We are delighted to have signed Avril Joy’s second novel Sometimes A River Song. Set among the boat people on the White River in Arkansas in the 1930s, this poignant story chronicles Aiyana Weir’s spirited determination to break away from the condemned lives of the women who live in a community defined and dominated by a brutal patriarchy. Aiyana’s voice, at first uneducated, hesitant and unique, chronicles her secret pursuit of literacy – her only means of escape from the abuse of her father and from the man to whom she is casually given.
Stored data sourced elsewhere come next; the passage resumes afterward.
DFT results

Task: estimate the WC result for Ta [Im-3m] (+2.4% uniaxial strain along [111], other dimensions held).
Answer: calculated band gap 0.00 eV
Experimentally, unstrained Ta (Im-3m) has a band gap of 0 eV (a metal, no gap).

Task: estimate the r2SCAN result for BaGa3Al [I4mm].
Answer: resistivity from phonons at 300 K (in the basal plane) 18.92 μΩ cm, resistivity from phonons at 300 K (along c) 41.98 μΩ cm, electron-phonon coupling constant λ 0.431 and electrons' mean free path at 300 K 9.104 nm

Q: What does HSE06 give for Al3 N1 P2 [P3m1] (at p = 10 GPa)?
A: The calculated band gap is 0.98 eV.

Q: What does HSE06 give for Ba3 Lu4 O9 [R3] (+1.5% [11̄00] uniaxial strain, lateral dimensions fixed)?
A: The calculated band gap is 4.93 eV.
As measured, unstrained Ba3 Lu4 O9 (R3) has a band gap of 5.64 eV (powder, diffuse reflectance).

Q: What does LDA give for tin(II) chloride (SnCl₂) [C2/m] (+1.2% biaxial strain parallel to (100))?
A: The volume is 25.0 Å³/atom.
Measurements on unstrained SnCl2 (Pnma) find a volume of 26.49 Å³/atom (diffraction).

Task: estimate the MACE-MPA-0 (machine-learned potential) result for Ca2MgTe3 [Cc] (remark: without LO-TO splitting).
Answer: highest zone-center phonon 223 cm-1

Q: What does r2SCAN give for NbO [Pm-3m] (+0.5% uniaxial strain along [111])?
A: The lowest optical phonon at the zone centre (negative if imaginary) is 130.5 cm⁻¹.

Task: estimate the r2SCAN result for zinc-blende BP [F-43m] (-1.2% uniaxial strain along [001]).
Answer: volume 11.5 Å³/atom
Experiment gives unstrained BP (F-43m) a volume of 11.77 Å³/atom (diffraction).

Q: What does HSE06 give for Al1 Cd1 Ga1 S1 Se2 Te1 [P1]?
A: The calculated band gap is 2.64 eV.

Q: What does PBEsol give for Ag1 I4 Li2 Na1 [I4̄2m]?
A: The electron effective mass is 0.31 m_e.

Task: estimate the r2SCAN result for F5 Pd1 Rb2 [P4/mmm] (at p = 5 GPa).
Answer: change in volume -14.54 %

Q: What does HSE06 give for Bi2 Mg4 O1 [I4/mmm]?
A: The calculated band gap is 0.27 eV.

Her grandmother, an archetypal figure steeped in wisdom and folk lore and her brother Lyle are her only allies as she painstakingly makes plans to leave the river she knows and loves.

Avril Joy was working with women prisoners as Writer in Residence when she won the Northern promise Award from New Writing North for her first novel, The Sweet Track which was published by Flambard Press in 2006. Two years later, she left HMP and has devoted her time to writing.

Avril has an impressive list of awards for her short stories:

In 2012 Millie and Bird won the Costa Short Story Award and has been published in The Story, Love, Loss and the Lives of Women – 100 short stories, chosen by Victoria Hislop.

In 2015 Millie and Bird and Tales of Paradise was longlisted for the Frank O’Connor award and published by Iron Press.

Other short stories have been shortlisted for: the Bridport prize 2014, the Manchester Prize for Fiction 2014, Granta Garden Memoir Writing Competition 2013, the Bristol Prize 2012.

Her stories have appeared in Structo Lit Magazine, the anthology Even Birds Are Chained to the Sky, the Newcastle Journal, The London Magazine and Roots anthology.

In 2015 How the River Breaks Your Heart was a semi-finalist in the Raymond Carver Short Story Competition.